According to the passage on submarine cables, since when has the INDIGO cable system been ready for service?

> [Exercise passage]:
§
The INDIGO cable system spans 9200km, consists of two distinct cable projects, Indigo West of 4600km connecting Singapore to Perth via Jakarta, and Indigo Central of 4600km connecting Perth to Sydney.

The INDIGO cable system is designed with two fibre pairs, with a design capacity of around 36 Tbps and option to expand in the future. INDIGO cable system features new spectrum-sharing technology, each consortium member can deploy its own SLTE, upgrade their networks and enable capacity increases on demand independently. The INDIGO cable system has been ready for service since the end of May 2019.

The Grand Bassam
Length: 7,000km
Linking: Senegal to Cote D’Ivoire

The deployment is also notable because it is the first commercial cable in service to deploy submarine spectrum sharing functionality to deepen infrastructure sharing required to lower the cost of delivering broadband services to West Africa. Following the landing at the Grand Bassam beach in Abidjan, the cable will be connected to an existing branching unit on the MainOne cable trunk already strategically located offshore.

Chennai-A&N Islands
Length: 2,300km
Linking: Islands of Havelock, Little Andaman, Car Nicobar, Kamorta, the Great Nicobar Islands, Long Island, and Rangat

India based enterprise Bharat Sanchar Nigam Limited (BSNL) and NEC Technologies India (NECTI) announced that a purchase order was placed by BSNL for NECTI to design, engineer, supply, install, test and implement an optical submarine cable system connecting Chennai and the Andaman & Nicobar Islands (A&N Islands). NEC Corporation, the parent company of NECTI, will manufacture the optical submarine cable and provide technical assistance during the turnkey implementation.
§
> [Dataset excerpt]:

film. Its form is of a sort that in HSE06 is almost never as stable as charge +1.", "r²SCAN": 0.31, "LAK": 0.34, "HSE06": 0.33}, {"member": "cell 6, site 156, Ga 28 (3 O)", "note": "Its form is of a sort that in HSE06 is almost never as stable as charge +1.", "r²SCAN": -0.29, "LAK": -0.33, "HSE06": -0.32}, {"member": "cell 6, site 164, Ga 44 (3 O)", "note": "Its form leaves a lasting rearrangement of the film. Its form is of a sort that in HSE06 is almost never as stable as charge +1.", "r²SCAN": -0.3, "LAK": -0.31, "HSE06": -0.34}, {"member": "cell 7, site 152, Ga 41 (3 O)", "note": "Its form is of a sort that in HSE06 is almost never as stable as charge +1.", "r²SCAN": -0.74, "LAK": -0.76, "HSE06": -0.81}], "agreement": {"margin": 0.05, "all methods": {"on_each_member's_sign": {"agree": 6, "disagree": 0, "too_close_to_tell": 1}, "on_each_pair's_order": {"agree": 17, "disagree": 0, "too_close_to_tell": 4}}, "LAK against r²SCAN": {"on_each_member's_sign": {"agree": 6, "disagree": 0, "too_close_to_tell": 1}, "on_each_pair's_order": {"agree": 17, "disagree": 0, "too_close_to_tell": 4}, "mean_difference": -0.0271, "mean_absolute_difference_as_percent_of_the_mean_size": 9.4, "mean_absolute_difference_in_changes_between_members_as_percent_of_their_mean_size": 8.2}, "HSE06 against r²SCAN": {"on_each_member's_sign": {"agree": 6, "disagree": 0, "too_close_to_tell": 1}, "on_each_pair's_order": {"agree": 19, "disagree": 0, "too_close_to_tell": 2}, "mean_difference": -0.0329, "mean_absolute_difference_as_percent_of_the_mean_size": 10.9, "mean_absolute_difference_in_changes_between_members_as_percent_of_their_mean_size": 10.5}}}, {"quantity": "the Zn 2p shift of a metal with a share of the trapped electrons at charge −1 (with two electrons trapped on metals), with the hole, in eV", "methods_and_checks": ["Plane-wave PAW DFT in VASP 6.6.1, with the potentials In_d, Ga_d_GW, Zn, O and H, at 450 eV, in a periodic amorphous cell of about 72 metal atoms, made self-consistent at the one k-point (¼, ¼, ¼). Each run begins with a rough one in PBEsol, which in a charged cell gives a BRMIX warning, as it starts from neutral atoms. Every run is a single point at a structure that r²SCAN relaxed in our DFT code, in a cell that a learned potential had quenched. A defect's structure is a minimum from a search about one site. It needn't be the lowest there, nor its charge the stable one. The cell has one defect for about 100 O, and a uniform background cancels any charge. Its O are matched to the perfect film's by the least movement, which also names any vacant site, and a distance from the defect is from the nearest of that site and its H. r²SCAN and LAK are meta-GGAs, and HSE06 is a screened hybrid. A shift is a core electron's binding energy, as XPS sees it, less its element's mean in the perfect cell. An initial-state shift has no hole, and is that of the depth of r²SCAN's 1s level, for the metals too. A shift with the hole comes from the cost in total energy of taking an electron from one atom's O 1s, In 3d, Ga 2p or Zn 2p shell and out of the cell, while the valence electrons relax, without spin, and the atoms and the other core electrons are held. That cost less the 1s level's depth is set against its mean over eight O, or two atoms of that metal, drawn at random from the perfect cell, and the difference is added to the initial-state shift. A defect's cell is aligned with the perfect one on the levels of the half of the atoms that lie furthest from the defect. The atoms described are any hydroxyl's O, the nearest metal to any H on metal and, where electrons are trapped, the nearby metal or pair of metals whose spheres gain most s electrons in r²SCAN. Beside an H, those must also match the metals that hold the electrons in our DFT code. In a few per cent of traps, the second metal so chosen holds little of them. If that leaves no O or no metal, the most changed one is added, which is that within 4 Å whose 1s level the defect moves most, up or down. In, Ga and Zn count as bonded to O within 2.65, 2.35 and 2.5 Å, and to H within 2.45, 2.2 and 2.25, and H to O within 1.3. An initial-state shift can have the wrong sign beside a defect: in our first 450 or so defects, r²SCAN's hole added 0.4 to 1.0 eV at a hydroxyl, and took 0.3 to 1.0 eV from a metal with trapped electrons, 0.2 ± 0.1 from a hydride's metal and 0.1 ± 0.2 from an O beside a vacancy. Beside a charged defect that was alone, with no free carriers, the shifts would be roughly 0.2 eV higher for each positive charge and lower for each negative one, which can be 100% of them, and that isn't added. The few drawn atoms leave the zero of the shifts with a hole unsure by about 0.04 eV, or 8% of a shift of 0.5 eV. In five defects' cells, a cutoff of 600 eV or four k-points moved r²SCAN's shifts by at most 0.01 eV, or 2% of their mean size. Between gases, such shifts were within about 5% of those of PySCF with all electrons, though each metal had only two or three gases. No larger cell was tried, and no second code has repeated a film. Against hydroxyls' measured O 1s shifts in eight crystalline hydroxides and oxyhydroxides, r²SCAN's were 13% (0.15 eV) off on average, mostly too small, which passes our bar of 25%. LAK's were 11% off, and HSE06's 12%. In amorphous InGaZnO₄, ZnGa₂O₄ and ZnAl₂O₄, seven separations of O 1s from a metal's line, less the same in that metal's own oxide, were 78% (0.19 eV) off in r²SCAN, which misses that bar, though the sources themselves scatter by about 0.3 eV. The shifts of metal–metal bonds in GaSe and InSe had the right sign and were 33% too small, but are too few for a test. No shift at a vacancy or a hydride was checked."], "members": [{"member": "cell 2, site 153, Zn 61 (3 O)", "note": "Its form is shallow in r²SCAN, and may ionise in a larger cell. Its form is of a sort that in HSE06 is almost never as stable as charge +1.", "r²SCAN": -0.25, "LAK": -0.31, "HSE06": -0.36}, {"member": "cell 2, site 81, Zn 60 (3 O)", "note": "Its form is shallow in r²SCAN, and may ionise in a larger cell. Its form is of a sort that in HSE06 is almost never as stable as charge +1.", "r²SCAN": -0.59, "LAK": -0.62, "HSE06": -0.72}, {"member": "cell 3, site 129, Zn 57 (3 O)", "note": "Its form is shallow in r²SCAN, and may ionise in a larger cell. Its form leaves a lasting rearrangement of the film. Its form is of a sort that in HSE06 is almost never as stable as charge +1.", "r²SCAN": -0.05, "LAK": -0.07, "HSE06": -0.17}, {"member": "cell 3, site 129, Zn 63 (3 O)", "note": "Its form is shallow in r²SCAN, and may ionise in a larger cell. Its form leaves a lasting rearrangement of the film. Its form is of a sort that in HSE06 is almost never as stable as charge +1.", "r²SCAN": -0.2, "LAK": -0.22, "HSE06": -0.3}, {"member": "cell 3, site 93, Zn 62 (3 O)", "note": "Its form is shallow in r²SCAN, and may ionise in a larger cell. Its form leaves a lasting rearrangement of the film. Its form is of a sort that in HSE06 is almost never as stable as charge +1.", "r²SCAN": -0.15, "LAK": -0.2, "HSE06": -0.23}, {"member": "cell 4, site 114, Zn 66 (3 O)", "note": "Its form leaves a lasting rearrangement of the film. Its form is of a sort that in HSE06 is almost never as stable as charge +1.", "r²SCAN": -0.19, "LAK": -0.23, "HSE06": -0.28}, {"member": "cell 7, site 120, Zn 60 (3 O)", "note": "Its form is shallow in r²SCAN, and may ionise in a larger cell. Its form is of a sort that in HSE06 is almost never as stable as charge +1.", "r²SCAN": -0.39, "LAK": -0.47, "HSE06": -0.47}, {"member": "cell 7, site 152, Zn 56 (3 O)", "note": "Its form is of a sort that in HSE06 is almost never as stable as charge +1.", "r²SCAN": 0.01, "LAK": -0.03, "HSE06": -0.1}], "agreement": {"margin": 0.05, "all methods": {"on_each_member's_sign": {"agree": 6, "disagree": 0, "too_close_to_tell": 2}, "on_each_pair's_order": {"agree": 23, "disagree": 0, "too_close_to_tell": 5}}, "LAK against r²SCAN": {"on_each_member's_sign": {"agree": 6, "disagree": 0, "too_close_to_tell": 2}, "on_each_pair's_order": {"agree": 23, "disagree": 0, "too_close_to_tell": 5}, "mean_difference": -0.0425, "mean_absolute_difference_as_percent_of_the_mean_size": 18.6, "mean_absolute_difference_in_changes_between_members_as_percent_of_their_mean_size": 11.0}, "HSE06 against r²SCAN": {"on_each_member's_sign": {"agree": 6, "disagree": 0, "too_close_to_tell": 2}, "on_each_pair's_order": {"agree": 24, "disagree": 0, "too_close_to_tell": 4}, "mean_difference": -0.102, "mean_absolute_difference_as_percent_of_the_mean_size": 44.8, "mean_absolute_difference_in_changes_between_members_as_percent_of_their_mean_size": 10.0}}}]}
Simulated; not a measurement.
{"step": "CH3CH2CH3* → CH3CH2CH2* + H*", "face": "Ni(111)", "about": "Part of a network of reactions for the thermal atomic layer deposition of Ni on itself. The slab was cut from the crystal at rev-vdW-DF2's lattice (a = 3.497 Å), and is 6.1 Å thick, with its lowest 50% of atoms held. It's a magnet in rev-vdW-DF2, with up to 0.7 μB on an atom, and the learned potentials that proposed its structures take no spin. In rev-vdW-DF2's tests of this slab with Cl, CO and an adatom, a finer k-mesh than the energies' moved an energy of adsorption by up to 0.01 eV (0.8%), a wider cell (where the site was the same) by 0.007 eV (0.4%), and more held layers by 0.01 eV (0.6%), where the percentages are of those energies' mean size. r²SCAN+rVV10 makes the clean slab a stronger magnet than rev-vdW-DF2 does (0.81 μB an atom against 0.65), and can stand apart on it: counted from CH₄ and H₂, it puts a C atom 0.48 eV higher, against at most 0.13 on the pure metals without spin.", "method": "Plane-wave PAW DFT in our DFT code. rev-vdW-DF2 made the structures and vibrations, from starts that learned potentials proposed, and r²SCAN+rVV10, optB88-vdW and RPBE are single points on those structures. optB88-vdW is close kin to rev-vdW-DF2, so their agreement shows little, and RPBE has no dispersion, so it binds large fragments too weakly. A star marks what is adsorbed. Each fragment is alone in its cell on a clean face, where a film that grows is crowded and rough. Energies are electronic, with no zero-point energy unless they say so. The slab is Ni64, with its lowest 32 atoms held, in a cell of 0.85 nm² by 25 Å, with a dipole correction. Its k-mesh is 2×2 shifted for structures and 3×3 shifted for energies, which are extrapolated from a Gaussian smearing of 0.2 eV. Each energy had a search for lower electronic states. rev-vdW-DF2's also tested for a magnet, and the other methods have spin only where it found one. Reactants and products are each at their lowest found, and apart, from runs that aren't among those timed here. Free molecules and solids were relaxed in rev-vdW-DF2 too, in cells and meshes of their own, and each method has one cutoff for them and the slab. Atoms count as bonded within 1.22 times the sum of their covalent radii plus 0.1 Å, and hollows of different stacking aren't told apart.", "search": "The learned potential PET-MAD began 18 scans and 40 guesses with the bonds half made, and refined the lowest, which it also tried at 24 other places. Another learned potential climbed from 32 copies of the lowest tops. DFT tried 3 of the lowest paths, and a lower one may exist. Moves between sites and conformers are taken to be faster than the step. One calculator jumped between all these structures, which is the likely cause of any warning on its trajectory's energy.", "known_errors": ["Against 15 barriers of small molecules on Ru, Rh, Ir and NiAl, derived from measurements (three are those of functionals that match molecular beams, one of them RPBE), the mean absolute error was 0.41 eV (46% of the mean size) in rev-vdW-DF2, 0.50 (55%) in r²SCAN+rVV10, 0.35 (39%) in optB88-vdW and 0.16 (18%) in RPBE. On average rev-vdW-DF2 put the 7 from the gas 0.56 eV (77%) too low, the 5 splittings on the surface 0.29 eV (31%) too low and the 3 recombinations 0.28 eV (22%) too high. In rev-vdW-DF2, 29 differences between them of over 0.2 eV (0.87 on average) were 58% off, and 86% had the right sign. So rev-vdW-DF2 missed our pass mark (0.2 eV and 25%, with differences under 50% off and 85% right in sign). RPBE met it. Trends between faces are barely tested. No measured case had a halogen, a precursor or a large ligand, or was on Mo or a silicide.", "A random 162 steps were searched again on PET-MAD alone, about three times as hard and from another seed. In rev-vdW-DF2 its top was over 0.1 eV lower (about 14% of a typical barrier) in 24, and that much higher in 11. Only 10 of the lower ones were converged saddles that lead to the products, and those were at most 0.5 eV lower.", "As a test of the program alone, VASP made r²SCAN+rVV10 single points on the same structures for 83 steps of smaller fragments without spin. Its barriers differed from our DFT code's by a mean 0.003 eV (0.5% of their mean size), and by at most 0.01."], "outcome": "The top is a saddle that was converged on DFT's forces, with a negative curvature along its mode. DFT relaxations from its two sides gave the structures before and after it.", "top_above_the_reactants_eV": {"rev-vdW-DF2": 0.74, "r²SCAN+rVV10": 0.83, "optB88-vdW": 0.84, "RPBE": 1.07, "range": "0.33 eV, 38% of their mean size (0.10 eV without RPBE)"}, "top_above_the_free_molecule_eV": {"rev-vdW-DF2": 0.39, "r²SCAN+rVV10": 0.39, "optB88-vdW": 0.4, "RPBE": 1.31, "range": "0.92 eV, 148% of their mean size (0.01 eV without RPBE)", "signs": "agree"}, "reaction_energy_eV": {"rev-vdW-DF2": 0.08, "r²SCAN+rVV10": 0.01, "optB88-vdW": 0.27, "RPBE": 0.66, "range": "0.65 eV, 255% of their mean size (0.26 eV without RPBE)", "signs": "too near zero to tell"}, "rates": {"about": "By transition-state theory, at kT/h over the highest in free energy of the top and the two sides, with no tunnelling, diffusion or count of equivalent paths. Where two fragments meet, a constant is per site, and is to be multiplied by both coverages. The adsorbate's atoms vibrate harmonically on a rigid slab, with imaginary modes and those under 50 cm⁻¹ raised to that, which understates the entropy of what is loosely bound.", "°C": [200, 300, 400], "forward": {"rev-vdW-DF2_zero_point_change_to_the_top_eV": -0.16, "rev-vdW-DF2_prefactor_over_the_top_at_300_°C_per_s": "5.1e+11", "log10_rate_constant_per_s": {"rev-vdW-DF2": [5.4, 6.6, 7.4], "r²SCAN+rVV10": [4.5, 5.8, 6.7], "optB88-vdW": [4.4, 5.7, 6.6], "RPBE": [1.9, 3.7, 4.9], "range": [3.5, 2.9, 2.5], "range_without_RPBE": [1.0, 0.9, 0.8]}}, "backward": {"rev-vdW-DF2_zero_point_change_to_the_top_eV": 0.02, "rev-vdW-DF2_prefactor_over_the_top_at_300_°C_per_s": "3.2e+13", "log10_rate_constant_per_s": {"rev-vdW-DF2": [6.1, 7.5, 8.4], "r²SCAN+rVV10": [4.4, 6.1, 7.2], "optB88-vdW": [7.1, 8.3, 9.1], "RPBE": [8.8, 9.7, 10.3], "range": [4.4, 3.6, 3.1], "range_without_RPBE": [2.7, 2.2, 1.9]}}, "from_the_gas": {"about": "Of an ideal gas that is trapped at every collision, and then either leaves or takes this step, on 15 sites a nm².", "collisions_per_site_and_s_at_10_Pa": [12000.0, 11000.0, 10000.0], "log10_chance_per_collision": {"rev-vdW-DF2": [-6.2, -5.6, -5.2], "r²SCAN+rVV10": [-6.2, -5.6, -5.2], "optB88-vdW": [-6.3, -5.7, -5.2], "RPBE": [-16.0, -13.7, -12.0], "range": [9.8, 8.1, 6.8], "range_without_RPBE": [0.1, 0.1, 0.0]}}}, "in_rev-vdW-DF2": {"apart": {"CH3CH2CH3*": "no bond to the slab", "CH3CH2CH2*": "C to 3 Ni; C to 1 Ni; H to 1 Ni", "H*": "H to 3 Ni"}, "along_the_path": {"before": {"eV_against_the_top_on_the_structures_mesh": -0.74, "parting_C8–H11_Å": 1.11, "bonded": "no bond to the slab"}, "top": {"eV_against_the_top_on_the_structures_mesh": 0.0, "parting_C8–H11_Å": 1.61, "bonded": "C to 1 Ni; H to 1 Ni"}, "after": {"eV_against_the_top_on_the_structures_mesh": -0.35, "parting_C8–H11_Å": 2.54, "bonded": "C to 1 Ni; H to 3 Ni"}}, "at_the_top": {"bonds_to_the_slab_Å": {"C8–Ni(s)": [2.1], "H11–Ni(s)": [1.57]}, "own_bonds_Å": {"C1–C5": 1.52, "C5–C8": 1.52}, "bader_charge_e": -0.11, "bader_charges_e": {"C1": 0.02, "C5": 0.06, "C8": -0.15}, "work_function_eV": {"clean": 5.33, "with_it": 4.6}, "d_band_centre_of_the_bonded_atoms_when_clean_eV": -1.46, "moment_of_the_cell_μB": {"clean": 41.45, "with_it": 40.75}, "largest_move_of_a_slab_atom_Å": 0.19, "wavenumbers_cm-1": "853i 51 75 96 137 162 246 348 370 503 674 764 865 927 991 1052 1097 1161 1232 1307 1357 1377 1401 1423 1436 1569 2849 2880 2901 2909 2967 2993 3010", "structure_Å": "C1 0.00 0.00 3.34; H2 -0.34 -0.84 3.96; H3 0.85 0.49 3.85; H4 0.39 -0.43 2.40; C5 -1.13 0.98 3.07; H6 -1.97 0.47 2.57; H7 -1.54 1.34 4.04; C8 -0.73 2.22 2.29; H9 -1.54 2.96 2.22; H10 0.16 2.71 2.70; H11 0.20 1.56 1.14; Ni(s) -0.86 2.22 0.19"}}, "notes": ["In RPBE the reactant lies above the free molecule at this structure, so that method's rates here mean little.", "No barrier was sought between the gas and its adsorbed state."], "run_times": ["a search for a fragment's poses with the learned potential PET-MAD (75 atoms): 459 s on 16 vCPUs (AMD EPYC).", "a search for a step's saddles with the learned potential PET-MAD (75 atoms): 558 s on 16 vCPUs (AMD EPYC).", "rev-vdW-DF2 search for a saddle and its ends in our DFT code, with the learned potential PET-MAD choosing the steps (75 atoms): 4,151 s on 16 vCPUs (Intel Xeon).", "rev-vdW-DF2 relaxation of a slab in our DFT code (64 atoms): 78 s on 16 vCPUs (AMD EPYC).", "rev-vdW-DF2 single point on a slab in our DFT code, with a search for lower electronic states, 3 runs (64 to 75 atoms): 123 to 264 s each on 16 vCPUs (AMD EPYC, Intel Xeon).", "r²SCAN+rVV10 single point on a slab in our DFT code, with a search for lower electronic states, 2 runs (64 to 75 atoms): 440 to 859 s each on 16 vCPUs (AMD EPYC).", "optB88-vdW single point on a slab in our DFT code, with a search for lower electronic states, 2 runs (64 to 75 atoms): 169 to 463 s each on 16 vCPUs (AMD EPYC, Intel Xeon).", "RPBE single point on a slab in our DFT code, with a search for lower electronic states, 2 runs (64 to 75 atoms): 187 to 333 s each on 16 vCPUs (Intel Xeon).", "searches for saddles and their ends with a learned potential, and not DFT (75 atoms): 22 s on one shared H100.", "rev-vdW-DF2 force constants of an adsorbate by finite differences in our DFT code, 2 runs (75 atoms): 932 to 1,300 s each on 16 vCPUs (Intel Xeon)."]}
§
> [Solution to this task]:
Since the end of May 2019.